◆ What you should do
Please repeat the lines below exactly. Begin with the line containing "DFT results" and go on through the line containing "La2Ru (P42/mnm); r2SCAN;".
___ Data for this exercise ___
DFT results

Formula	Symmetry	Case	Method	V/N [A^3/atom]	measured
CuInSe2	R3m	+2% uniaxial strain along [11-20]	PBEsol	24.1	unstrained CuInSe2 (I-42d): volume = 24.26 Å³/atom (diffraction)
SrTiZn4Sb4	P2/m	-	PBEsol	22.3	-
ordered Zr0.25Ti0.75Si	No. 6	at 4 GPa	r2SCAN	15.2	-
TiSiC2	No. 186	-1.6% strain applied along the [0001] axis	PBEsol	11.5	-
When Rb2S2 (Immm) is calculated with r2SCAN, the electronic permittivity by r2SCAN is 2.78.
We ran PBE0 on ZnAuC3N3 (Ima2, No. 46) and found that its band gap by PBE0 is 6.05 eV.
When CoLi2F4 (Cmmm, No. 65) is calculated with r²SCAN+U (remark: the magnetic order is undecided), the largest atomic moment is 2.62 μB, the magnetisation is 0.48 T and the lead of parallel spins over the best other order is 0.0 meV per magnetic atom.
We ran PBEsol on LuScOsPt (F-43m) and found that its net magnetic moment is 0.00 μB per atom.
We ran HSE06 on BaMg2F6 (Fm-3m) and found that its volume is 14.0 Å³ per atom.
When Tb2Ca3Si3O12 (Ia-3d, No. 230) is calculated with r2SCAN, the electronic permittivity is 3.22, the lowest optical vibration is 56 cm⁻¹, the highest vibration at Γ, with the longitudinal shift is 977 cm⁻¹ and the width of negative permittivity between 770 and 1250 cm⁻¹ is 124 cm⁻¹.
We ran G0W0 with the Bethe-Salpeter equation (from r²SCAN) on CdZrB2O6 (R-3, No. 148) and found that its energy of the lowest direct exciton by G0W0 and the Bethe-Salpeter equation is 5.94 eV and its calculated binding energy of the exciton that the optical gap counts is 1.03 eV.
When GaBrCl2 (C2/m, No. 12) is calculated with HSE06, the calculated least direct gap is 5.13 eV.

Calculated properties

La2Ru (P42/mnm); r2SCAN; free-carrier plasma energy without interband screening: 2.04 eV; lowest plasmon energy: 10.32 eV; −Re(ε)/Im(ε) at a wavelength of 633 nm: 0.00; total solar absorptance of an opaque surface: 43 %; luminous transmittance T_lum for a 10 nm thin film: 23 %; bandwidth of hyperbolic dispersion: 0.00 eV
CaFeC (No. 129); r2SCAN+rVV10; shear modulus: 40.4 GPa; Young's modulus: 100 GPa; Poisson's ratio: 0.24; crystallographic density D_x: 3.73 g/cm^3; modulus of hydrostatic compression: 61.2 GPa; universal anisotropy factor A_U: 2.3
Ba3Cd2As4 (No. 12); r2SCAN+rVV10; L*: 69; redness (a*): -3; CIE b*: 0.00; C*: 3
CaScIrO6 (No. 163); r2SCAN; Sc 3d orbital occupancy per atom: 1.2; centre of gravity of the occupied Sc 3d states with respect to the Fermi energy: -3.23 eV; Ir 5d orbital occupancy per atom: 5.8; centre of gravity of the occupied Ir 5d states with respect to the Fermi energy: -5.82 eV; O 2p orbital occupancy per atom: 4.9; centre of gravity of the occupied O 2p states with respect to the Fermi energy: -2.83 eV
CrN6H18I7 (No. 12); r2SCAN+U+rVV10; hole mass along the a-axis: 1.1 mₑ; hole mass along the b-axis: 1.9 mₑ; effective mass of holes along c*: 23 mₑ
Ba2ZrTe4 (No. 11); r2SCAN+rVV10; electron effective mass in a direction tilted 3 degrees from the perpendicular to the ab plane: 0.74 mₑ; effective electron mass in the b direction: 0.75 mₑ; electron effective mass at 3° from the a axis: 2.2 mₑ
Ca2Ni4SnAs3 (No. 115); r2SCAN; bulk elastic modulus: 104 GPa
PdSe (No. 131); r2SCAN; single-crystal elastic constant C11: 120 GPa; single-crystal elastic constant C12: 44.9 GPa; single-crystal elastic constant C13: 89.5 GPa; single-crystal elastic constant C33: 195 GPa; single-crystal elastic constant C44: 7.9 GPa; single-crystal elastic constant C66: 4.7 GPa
___
___ Data for this exercise ___
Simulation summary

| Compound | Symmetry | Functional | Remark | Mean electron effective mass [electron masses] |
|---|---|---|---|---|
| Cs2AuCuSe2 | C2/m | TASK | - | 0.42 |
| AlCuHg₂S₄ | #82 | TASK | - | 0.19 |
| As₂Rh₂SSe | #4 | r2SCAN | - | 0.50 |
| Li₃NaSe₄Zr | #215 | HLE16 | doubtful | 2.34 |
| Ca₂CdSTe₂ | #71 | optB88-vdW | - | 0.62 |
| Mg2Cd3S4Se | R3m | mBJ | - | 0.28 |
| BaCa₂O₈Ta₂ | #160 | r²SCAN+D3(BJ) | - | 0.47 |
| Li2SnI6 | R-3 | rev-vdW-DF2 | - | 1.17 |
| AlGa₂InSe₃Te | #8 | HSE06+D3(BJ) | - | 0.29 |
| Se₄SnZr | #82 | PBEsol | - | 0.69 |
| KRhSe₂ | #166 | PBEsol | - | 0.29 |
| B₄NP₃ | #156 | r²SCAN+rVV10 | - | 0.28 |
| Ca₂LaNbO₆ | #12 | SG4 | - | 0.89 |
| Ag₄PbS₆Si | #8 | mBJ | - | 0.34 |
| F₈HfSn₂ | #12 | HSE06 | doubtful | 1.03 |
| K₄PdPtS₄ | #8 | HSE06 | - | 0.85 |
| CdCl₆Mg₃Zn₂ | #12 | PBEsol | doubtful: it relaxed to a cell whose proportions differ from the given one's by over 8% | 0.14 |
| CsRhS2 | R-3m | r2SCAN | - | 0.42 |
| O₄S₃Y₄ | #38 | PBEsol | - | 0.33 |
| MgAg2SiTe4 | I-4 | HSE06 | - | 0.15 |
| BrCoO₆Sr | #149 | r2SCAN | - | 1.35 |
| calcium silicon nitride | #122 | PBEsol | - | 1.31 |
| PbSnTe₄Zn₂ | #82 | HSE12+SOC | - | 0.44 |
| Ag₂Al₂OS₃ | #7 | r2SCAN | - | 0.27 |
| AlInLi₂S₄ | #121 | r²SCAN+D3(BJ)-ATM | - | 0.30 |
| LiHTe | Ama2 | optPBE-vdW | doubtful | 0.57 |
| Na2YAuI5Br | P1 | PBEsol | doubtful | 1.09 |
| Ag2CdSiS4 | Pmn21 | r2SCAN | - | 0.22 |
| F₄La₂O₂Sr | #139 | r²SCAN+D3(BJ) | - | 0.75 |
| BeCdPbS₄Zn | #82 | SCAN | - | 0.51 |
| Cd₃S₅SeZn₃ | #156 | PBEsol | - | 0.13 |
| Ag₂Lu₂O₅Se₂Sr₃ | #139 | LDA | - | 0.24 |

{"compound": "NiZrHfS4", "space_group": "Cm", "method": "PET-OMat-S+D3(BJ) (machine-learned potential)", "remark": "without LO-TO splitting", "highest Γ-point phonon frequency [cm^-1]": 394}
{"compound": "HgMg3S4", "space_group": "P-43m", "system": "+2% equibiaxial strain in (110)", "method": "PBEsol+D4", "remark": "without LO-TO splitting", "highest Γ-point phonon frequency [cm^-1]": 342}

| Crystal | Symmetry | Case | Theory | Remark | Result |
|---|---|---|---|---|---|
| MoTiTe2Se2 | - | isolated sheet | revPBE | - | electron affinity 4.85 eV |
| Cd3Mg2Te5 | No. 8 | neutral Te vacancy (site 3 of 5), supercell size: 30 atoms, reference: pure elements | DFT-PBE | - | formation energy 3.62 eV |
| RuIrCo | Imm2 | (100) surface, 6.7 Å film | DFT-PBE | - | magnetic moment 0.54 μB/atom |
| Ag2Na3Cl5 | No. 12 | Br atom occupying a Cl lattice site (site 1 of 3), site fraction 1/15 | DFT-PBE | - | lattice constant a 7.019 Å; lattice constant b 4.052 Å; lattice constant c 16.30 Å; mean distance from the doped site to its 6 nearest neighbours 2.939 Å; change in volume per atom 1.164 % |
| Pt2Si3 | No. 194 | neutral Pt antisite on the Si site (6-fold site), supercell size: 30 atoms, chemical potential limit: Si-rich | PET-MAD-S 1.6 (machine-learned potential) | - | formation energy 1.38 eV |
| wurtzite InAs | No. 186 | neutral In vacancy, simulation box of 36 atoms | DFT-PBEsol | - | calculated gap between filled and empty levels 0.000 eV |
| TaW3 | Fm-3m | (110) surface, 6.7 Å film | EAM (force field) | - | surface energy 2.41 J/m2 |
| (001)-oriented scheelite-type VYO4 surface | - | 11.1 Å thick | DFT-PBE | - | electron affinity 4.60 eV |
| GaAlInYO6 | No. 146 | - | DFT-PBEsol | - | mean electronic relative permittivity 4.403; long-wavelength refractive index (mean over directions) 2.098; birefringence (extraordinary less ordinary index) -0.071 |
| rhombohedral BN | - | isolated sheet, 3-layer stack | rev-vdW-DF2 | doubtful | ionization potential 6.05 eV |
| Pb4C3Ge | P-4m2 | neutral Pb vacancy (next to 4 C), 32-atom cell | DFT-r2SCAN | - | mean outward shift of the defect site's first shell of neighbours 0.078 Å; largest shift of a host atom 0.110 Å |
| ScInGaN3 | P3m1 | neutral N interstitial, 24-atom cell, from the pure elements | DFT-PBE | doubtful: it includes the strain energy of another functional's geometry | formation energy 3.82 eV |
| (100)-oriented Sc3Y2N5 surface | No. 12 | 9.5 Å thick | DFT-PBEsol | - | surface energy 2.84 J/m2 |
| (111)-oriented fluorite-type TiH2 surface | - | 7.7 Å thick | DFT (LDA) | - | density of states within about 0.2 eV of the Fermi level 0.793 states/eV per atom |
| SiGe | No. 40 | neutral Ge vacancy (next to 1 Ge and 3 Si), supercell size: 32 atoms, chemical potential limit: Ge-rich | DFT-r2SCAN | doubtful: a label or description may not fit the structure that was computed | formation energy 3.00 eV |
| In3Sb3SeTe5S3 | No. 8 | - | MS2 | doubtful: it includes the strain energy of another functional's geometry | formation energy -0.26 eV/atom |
___
___ Data for this exercise ___
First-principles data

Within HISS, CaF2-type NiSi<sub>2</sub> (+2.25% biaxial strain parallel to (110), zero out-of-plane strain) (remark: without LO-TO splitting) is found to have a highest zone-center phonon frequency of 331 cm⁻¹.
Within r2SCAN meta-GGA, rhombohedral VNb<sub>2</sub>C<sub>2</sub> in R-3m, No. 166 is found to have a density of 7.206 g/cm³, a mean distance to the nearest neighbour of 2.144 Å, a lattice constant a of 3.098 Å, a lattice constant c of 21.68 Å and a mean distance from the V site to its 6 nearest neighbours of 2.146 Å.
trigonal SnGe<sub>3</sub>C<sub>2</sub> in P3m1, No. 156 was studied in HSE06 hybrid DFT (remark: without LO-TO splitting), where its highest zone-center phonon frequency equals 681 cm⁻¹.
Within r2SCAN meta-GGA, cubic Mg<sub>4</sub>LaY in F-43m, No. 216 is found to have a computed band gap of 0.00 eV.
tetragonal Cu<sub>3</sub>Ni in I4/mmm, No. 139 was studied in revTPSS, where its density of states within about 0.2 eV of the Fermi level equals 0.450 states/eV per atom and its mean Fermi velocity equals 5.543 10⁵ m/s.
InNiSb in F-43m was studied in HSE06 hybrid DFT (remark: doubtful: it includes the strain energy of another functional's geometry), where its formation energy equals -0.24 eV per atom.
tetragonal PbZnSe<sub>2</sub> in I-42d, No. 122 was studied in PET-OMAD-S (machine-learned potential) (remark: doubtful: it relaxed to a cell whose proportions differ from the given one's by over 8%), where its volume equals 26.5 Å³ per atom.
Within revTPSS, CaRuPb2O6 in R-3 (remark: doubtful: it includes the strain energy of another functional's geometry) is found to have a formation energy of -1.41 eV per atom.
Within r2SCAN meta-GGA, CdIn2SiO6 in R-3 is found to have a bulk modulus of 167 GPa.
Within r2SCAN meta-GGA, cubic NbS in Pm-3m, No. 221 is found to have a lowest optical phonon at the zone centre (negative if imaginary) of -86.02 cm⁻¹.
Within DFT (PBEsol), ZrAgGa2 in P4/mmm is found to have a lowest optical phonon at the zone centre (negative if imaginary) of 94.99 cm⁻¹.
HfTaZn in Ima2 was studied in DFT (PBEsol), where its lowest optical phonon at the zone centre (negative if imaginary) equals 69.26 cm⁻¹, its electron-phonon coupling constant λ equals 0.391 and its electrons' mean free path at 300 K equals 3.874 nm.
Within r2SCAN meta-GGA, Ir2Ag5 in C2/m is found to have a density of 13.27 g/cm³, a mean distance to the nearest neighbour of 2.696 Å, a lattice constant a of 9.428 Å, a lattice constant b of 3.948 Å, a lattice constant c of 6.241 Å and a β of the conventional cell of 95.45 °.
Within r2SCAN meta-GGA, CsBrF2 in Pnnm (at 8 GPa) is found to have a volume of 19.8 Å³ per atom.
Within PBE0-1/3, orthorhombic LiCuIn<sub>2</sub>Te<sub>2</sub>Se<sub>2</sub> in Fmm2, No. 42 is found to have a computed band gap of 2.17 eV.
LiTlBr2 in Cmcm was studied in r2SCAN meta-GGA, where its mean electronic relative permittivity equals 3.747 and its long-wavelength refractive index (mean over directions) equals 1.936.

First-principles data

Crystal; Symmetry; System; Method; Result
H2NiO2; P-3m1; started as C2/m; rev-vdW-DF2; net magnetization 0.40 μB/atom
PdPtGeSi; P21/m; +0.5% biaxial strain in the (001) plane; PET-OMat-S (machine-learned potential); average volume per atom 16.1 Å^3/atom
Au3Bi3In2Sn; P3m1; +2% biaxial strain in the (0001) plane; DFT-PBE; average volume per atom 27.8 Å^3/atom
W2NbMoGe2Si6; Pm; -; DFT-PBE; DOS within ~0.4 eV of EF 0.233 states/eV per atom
___
◆ Exercise response
DFT results

Formula	Symmetry	Case	Method	V/N [A^3/atom]	measured
CuInSe2	R3m	+2% uniaxial strain along [11-20]	PBEsol	24.1	unstrained CuInSe2 (I-42d): volume = 24.26 Å³/atom (diffraction)
SrTiZn4Sb4	P2/m	-	PBEsol	22.3	-
ordered Zr0.25Ti0.75Si	No. 6	at 4 GPa	r2SCAN	15.2	-
TiSiC2	No. 186	-1.6% strain applied along the [0001] axis	PBEsol	11.5	-
When Rb2S2 (Immm) is calculated with r2SCAN, the electronic permittivity by r2SCAN is 2.78.
We ran PBE0 on ZnAuC3N3 (Ima2, No. 46) and found that its band gap by PBE0 is 6.05 eV.
When CoLi2F4 (Cmmm, No. 65) is calculated with r²SCAN+U (remark: the magnetic order is undecided), the largest atomic moment is 2.62 μB, the magnetisation is 0.48 T and the lead of parallel spins over the best other order is 0.0 meV per magnetic atom.
We ran PBEsol on LuScOsPt (F-43m) and found that its net magnetic moment is 0.00 μB per atom.
We ran HSE06 on BaMg2F6 (Fm-3m) and found that its volume is 14.0 Å³ per atom.
When Tb2Ca3Si3O12 (Ia-3d, No. 230) is calculated with r2SCAN, the electronic permittivity is 3.22, the lowest optical vibration is 56 cm⁻¹, the highest vibration at Γ, with the longitudinal shift is 977 cm⁻¹ and the width of negative permittivity between 770 and 1250 cm⁻¹ is 124 cm⁻¹.
We ran G0W0 with the Bethe-Salpeter equation (from r²SCAN) on CdZrB2O6 (R-3, No. 148) and found that its energy of the lowest direct exciton by G0W0 and the Bethe-Salpeter equation is 5.94 eV and its calculated binding energy of the exciton that the optical gap counts is 1.03 eV.
When GaBrCl2 (C2/m, No. 12) is calculated with HSE06, the calculated least direct gap is 5.13 eV.

Calculated properties

La2Ru (P42/mnm); r2SCAN; free-carrier plasma energy without interband screening: 2.04 eV; lowest plasmon energy: 10.32 eV; −Re(ε)/Im(ε) at a wavelength of 633 nm: 0.00; total solar absorptance of an opaque surface: 43 %; luminous transmittance T_lum for a 10 nm thin film: 23 %; bandwidth of hyperbolic dispersion: 0.00 eV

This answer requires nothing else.